Talk: A Revolutionary Life
Sun 21 Oct 11:00-11:30 at Senate House
This talk introduces Ruth First and offers an insight into her multifaceted, revolutionary life as an international scholar, activist and writer, and wife and mother
Talk: Introduction to the Ruth First Archive
Sun 21 Oct 14:00-14:30 at Senate House
This talk will introduce the archive of Ruth First's collection of papers, included her collected writings, published journalism, correspondence and notes.
Talk: Ruth First and Bloomsbury
Sun 21 Oct 15:00-15:30 at Senate House
Following her arrest under the South African 90-day law, Ruth First was barred from her profession as a journalist; she went into exile and moved to London. This talk discusses First's intellectual associations with Bloomsbury.

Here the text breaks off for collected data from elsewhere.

Simulation summary

formula & symmetry & case & method & remark & result & measured \\
\hline
tetragonal lithium gallium selenide & P$\bar{4}$m2 & - & HSE06 & - & calculated smallest direct gap 2.342 eV & LiGaSe2 (Pna21): band gap = 3.3 eV (powder, diffuse reflectance) \\
tetragonal LiN$_2$Ta & I$\bar{4}$2d & - & evGW0@r2SCAN & - & calculated smallest direct gap 3.567 eV & - \\
XeF2 & I4/mmm & at 6 GPa & DSH+SOC & - & calculated smallest direct gap 5.555 eV & - \\
α-silicon nitride & P31c & [0001], [11$\bar{2}$0] shear strain component = +4.5% & GFN1-xTB (tight binding) & - & calculated smallest direct gap 4.717 eV & unstrained Si3N4 (P31c): optical gap = 5.6 eV (powder, diffuse reflectance edge) \\
Sr3Ga2O6 & I4/mmm & - & evGW0@r2SCAN & - & calculated smallest direct gap 3.945 eV & - \\
rhombohedral ordered Sn$_{0.25}$Si$_{0.75}$ & R3m & - & PBEsol & doubtful: the gap is so narrow that the bands may be crossed or inverted & calculated smallest direct gap 0.340 eV & - \\
moissanite-6H (silicon carbide) & - & biaxially strained by +3% in the (11$\bar{2}$0) plane, cell otherwise fixed & HSE06 & - & calculated smallest direct gap 3.975 eV & unstrained SiC (3C, F-43m): smallest direct gap = 5.8 eV (X5v-X1c critical point transition, assigned with band calculation, reflectivity) \\
cubic CsCu & Pm$\bar{3}$m & - & AK13 & - & calculated smallest direct gap 1.379 eV & - \\
trigonal ordered In$_{0.25}$Al$_{0.75}$N & P3m1 & +3% [0001] uniaxial strain, lateral dimensions fixed & r2SCANh & - & calculated smallest direct gap 2.200 eV & - \\
2H-aluminum nitride & - & - & PBEsol & - & calculated smallest direct gap 4.107 eV & band gap = 5.9 eV \\
GeSi5C6 & C222 & - & RS-DDH & - & calculated smallest direct gap 2.358 eV & - \\
tetragonal BaMo$_2$O$_4$ & I4$_1$/amd & at the lattice parameters of CaMo$_2$O$_4$ & r2SCAN0 & - & calculated smallest direct gap 3.080 eV; largest spin moment on one atom 1.755 μB & - \\
SiTe2 & I-42d & - & B3LYP & - & calculated smallest direct gap 2.653 eV & - \\
α-cadmium diphosphide & - & under uniaxial strain of -1% in the [010] direction & evGW0@r2SCAN & - & calculated smallest direct gap 2.551 eV & unstrained CdP2 (P43212): band gap = 2.02 eV (single crystal, 293 K) \\
MgSe & R3m & +3% uniaxial strain along [1-100], other dimensions held & SCAN+rVV10 & - & calculated smallest direct gap 3.124 eV & unstrained MgSe (zinc blende, F-43m): band gap = 4.05 eV (300 K) \\
OsGaAl & I4mm & - & HSE03 & - & calculated smallest direct gap 1.821 eV & - \\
DFT results

crystal & symmetry & case & method & single-axis instantaneous local moment (frontier-band DMFT) [Bohr magnetons] \\
\hline
calcite-type VBO3 & R-3c & bands: r2scan, kelvin: 600 & r²SCAN+DMFT on the frontier bands at 600 K & 2 \\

{"formula": "Mg3ZnTe4", "sg": "Cmmm", "xc": "GGA-PBEsol", "remark": "doubtful: the gap is so narrow that the bands may be inverted", "me* [mₑ]": 0.49}
{"formula": "ilmenite-type LiTaO3", "xc": "GLLB-SC", "remark": "doubtful", "me* [mₑ]": 3.25}
{"formula": "BaSrHf2O6", "sg": "P4/mmm, No. 123", "case": "+1% [001] uniaxial strain", "xc": "GGA-PBE", "me* [mₑ]": 0.46}
{"formula": "GaAl3O6", "sg": "R3", "case": "on the lattice of ScAl3O6", "xc": "r²SCAN", "me* [mₑ]": 0.37}
{"formula": "SnZnO2", "sg": "P4mm", "xc": "mBJ", "me* [mₑ]": 0.58}
{"formula": "Ga5AlAs6", "sg": "Cm, No. 8", "xc": "revPBE+D3", "me* [mₑ]": 0.04}
{"formula": "CdPbSSe", "sg": "R3m, No. 160", "xc": "GGA-PBE", "me* [mₑ]": 0.22}
{"formula": "Sc4InN5", "sg": "Immm, No. 71", "case": "[001] axis strained by +2.4%, remaining dimensions unchanged", "xc": "GGA-PBEsol", "me* [mₑ]": 0.30}
{"formula": "MgZnSi2O6", "sg": "R3, No. 146", "case": "(10-10)-plane biaxial strain: +1.5%", "xc": "GGA-PBEsol", "me* [mₑ]": 0.37}
{"formula": "Cd3ZnSeTe3", "sg": "R3m", "xc": "r²SCAN", "me* [mₑ]": 0.10}
{"formula": "Mg3HgSTe3", "sg": "Pmm2, No. 25", "case": "-1% [100] uniaxial strain", "xc": "vdW-DF2", "me* [mₑ]": 0.16}
{"formula": "SnSi3O8", "sg": "C2/m, No. 12", "xc": "GGA-PBE", "me* [mₑ]": 0.35}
First-principles data

1T-HfSe2 (P-3m1), +4.5% shear strain between [1-100] and [0001] by r²SCAN+D3(BJ) → lowest zone-centre optic mode frequency (negative when imaginary) 103.4 cm-1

Exhibition: Campaigning for Independence, Equality and Freedom
Sat 20 Oct 11:00-17:00 at Senate House
Sun 21 Oct 11:00-16:00 at Senate House
The political archives held in the Institute of Commonwealth Studies library encompass more than 270 boxes of political pamphlets, newsletters and posters from over 60 countries, mainly dating from the 1960s and 1970s, the period when many of these countries were making the transition to independence. The Southern African region is particularly well represented, with materials from an extraordinarily wide variety of different political parties, trade unions and pressure groups having been preserved. This exhibition reveals how these materials are used to convey different messages in different ways and provide an historical insight not found in official archives and records. Curated by Benjamin Coleman and David Clover.